‘Twas on this evening twenty-five years ago that I held a Christmas Graduation Ball at my parents’ home to celebrate my early graduation from Brandeis University. (Wanting out as soon as possible, I had taken a few summer courses that enabled me to finish off my college career in December of 1996 rather than May of 1997.) I was looking ahead to several months of freedom while my contemporaries drudged through their last semester, and planned to travel the world in The Royal Rainbow World Tour, which actually happened, even if the tour itself was largely delusional.
The evening was magical, even if the lead-up was worrisome. On the 22nd, I’d come down with a flu-like sickness that landed me in my childhood bed through the next day, and for the first time in a long period of throwing parties it was a serious possibility that I’d miss out on this most important one. I was too sick to move until about three hours before the party was scheduled to begin, and then, as if by magic and sheer force of will, I got up, felt fine, took a shower, donned a tuxedo, and headed downstairs to greet the guests.
It was a glorious party, filled with my favorite people decked out in festive and fine fashion, though the freedom from so many years of schooling and education would take a few more months for me to feel. Years of habit didn’t die out so easily, and the unease of every fall still rocks me though it’s been twenty five years to accustom myself to not having it be so. Back then, at the start of young adulthood, finally done with my finite stint in college, I let loose and enjoyed the moment. I couldn’t see what was ahead – I couldn’t even envision what I wanted to see – and all the not-knowing may have saved me. In certain extreme situations, ignorance can be bliss.
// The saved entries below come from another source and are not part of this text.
Simulation summary

compound  space group  case  experiment  method  remark  result
Sn2SeTe3  P3m1, #156  -  -  optB88-vdW  -  density of states within about 0.2 eV of the Fermi level 0.548 states/eV per atom
AgF  Pm-3m  -1% biaxial strain in the (001) plane  unstrained AgF (Fm-3m): volume = 14.89 Å³/atom (diffraction)  SCAN  -  volume 13.0 Å³/atom
BaPb3  R-3m  -2% uniaxial strain along [0001]  -  DFT-LDA  -  mean transverse strain 0.579 %
intermetallic W3Ta4  R-3m, #166  -  -  PET-OMat-S (machine-learned potential)  -  formation energy 0.30 eV/atom
TaTiV2O8  Cm  -2% biaxial strain in the (001) plane  -  GGA-PBEsol  -  volume 11.7 Å³/atom
zinc-blende GaSb  F-43m, #216  +1.5% uniaxial strain along [110], other dimensions held  -  PET-MAD-S 1.6 (machine-learned potential)  -  energy relative to the unstrained cell 1.774 meV/atom; uniaxial stress, positive in tension 1.322 GPa
zirconium titanium silicide (ZrTiSi2)  Pm, #6  -  -  GGA-PBE  -  density of states within about 0.4 eV of the Fermi level 0.367 states/eV per atom
tantalum niobium carbide (TaNbC2)  P4/mmm, #123  on the lattice of TaNbN2  -  GGA-PBEsol  -  mean Fermi velocity 8.910 10⁵ m/s
Mn  Im-3m, #229  at 6 GPa  Mn (I-43m) at ambient pressure: ordered moment = 1.9 μB (for Mn)  WC  doubtful  largest spin moment on one atom 0.580 μB
strontium ruthenium tin oxide (Sr2RuSnO6)  Fm-3m, #225  -  -  MACE-MPA-0 (machine-learned potential)  -  longitudinal speed of sound in a polycrystal 6.241 km/s; transverse speed of sound in a polycrystal 3.382 km/s; elastic Debye temperature 473.7 K
Zn2ZrGeO6  R3, #146  -  -  SevenNet-l3i5 (machine-learned potential)  -  lowest optical phonon at the zone centre (negative if imaginary) 65.84 cm⁻¹
titanium molybdenum nitride (TiMoN)  C2, #5  -  -  GGA-PBE  -  density of states within about 0.4 eV of the Fermi level 0.645 states/eV per atom; energy relative to the I-4m2 order -16.52 meV/atom
Mn6CuZnN2  P4/mmm  -  -  DFT-LDA  -  spin polarisation near the Fermi level 7.10 %
stannite Cu2CdSnSe4  I-42m, #121  -  volume = 24.26 Å³/atom (diffraction)  PET-OMat-S+D3(BJ) (machine-learned potential)  -  volume 24.3 Å³/atom
magnesium copper fluoride (MgCuF4)  Cmmm, #65  -  -  GGA-PBE  -  density of states within about 0.2 eV of the Fermi level 0.554 states/eV per atom; spin polarisation near the Fermi level -100 %; largest spin moment on one atom 0.747 μB
calcium nickel oxide (Ca2Ni3O5)  Immm, #71  -  -  PBE+U  -  volume 11.6 Å³/atom
NaScBi2Sb2  Amm2  -  -  GGA-PBE  doubtful  density of states at the Fermi level 0.511 states/eV per atom
SnHgSeTe  Pmm2, #25  -  -  PBE+D3(BJ)  -  density of states within about 0.2 eV of the Fermi level 0.231 states/eV per atom; mean Fermi velocity 6.880 10⁵ m/s
HgClI  P-4m2, #115  -  -  PBE+D3(BJ)  -  computed band gap 0.74 eV
zirconium titanium oxide (ZrTiO4)  Cmmm, #65  +1% biaxial strain in the (001) plane, other dimensions held  -  GGA-PBEsol  doubtful  electron effective mass 0.90 m_e
zirconium carbide (ZrC)  Fm-3m, #225  on the lattice of TaC  unstrained ZrC (B1, Fm-3m): Young's modulus = 400 GPa; unstrained ZrC (cubic, Fm-3m): Poisson's ratio = 0.196 (polycrystal, 293 K); unstrained ZrC (face-centred cubic, Fm-3m): shear modulus = 173 GPa  PET-OMAD-S (machine-learned potential)  -  shear modulus (Hill average) 208.6 GPa; Young's modulus (Hill average) 536.1 GPa; elastic constant C11 895.5 GPa; elastic constant C12 175.9 GPa; elastic constant C44 142.4 GPa; Poisson's ratio (Hill average) 0.285
silver cadmium gallium sulfide (AgCd2GaS4)  Pmn21, #31  -  -  SCAN  doubtful: the cell isn't fully relaxed  electron effective mass 0.16 m_e
BiOF  Pbcm, #57  -  BiOF (P4/nmm): volume = 14.66 Å³/atom (diffraction)  SevenNet-l3i5+D3(BJ) (machine-learned potential)  -  volume 14.9 Å³/atom
niobium chromium silicide (NbCrSi)  P-62m, #189  -0.8% uniaxial strain along [11-20]  -  GGA-PBEsol  -  density of states within about 0.2 eV of the Fermi level 0.535 states/eV per atom; energy relative to the unstrained cell 0.827 meV/atom; uniaxial stress, positive in tension -2.312 GPa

Christmas is a strange time to begin a new stage of life, coming too conveniently near the end of the year and the start time of so many other resolutions, most of which come to no fruition. The giddiness which I felt at that Christmas Graduation Ball, bound up in a checkered bow tie and matching cummerbund, with a calla lily in my pocket, proved an auspicious springboard for my launch into the world of adulthood. It was a launch based on sparkle and whimsy, a life planned through dreamy delusions, and a graduation from the protected worries of school to the unprotected worries of adult living.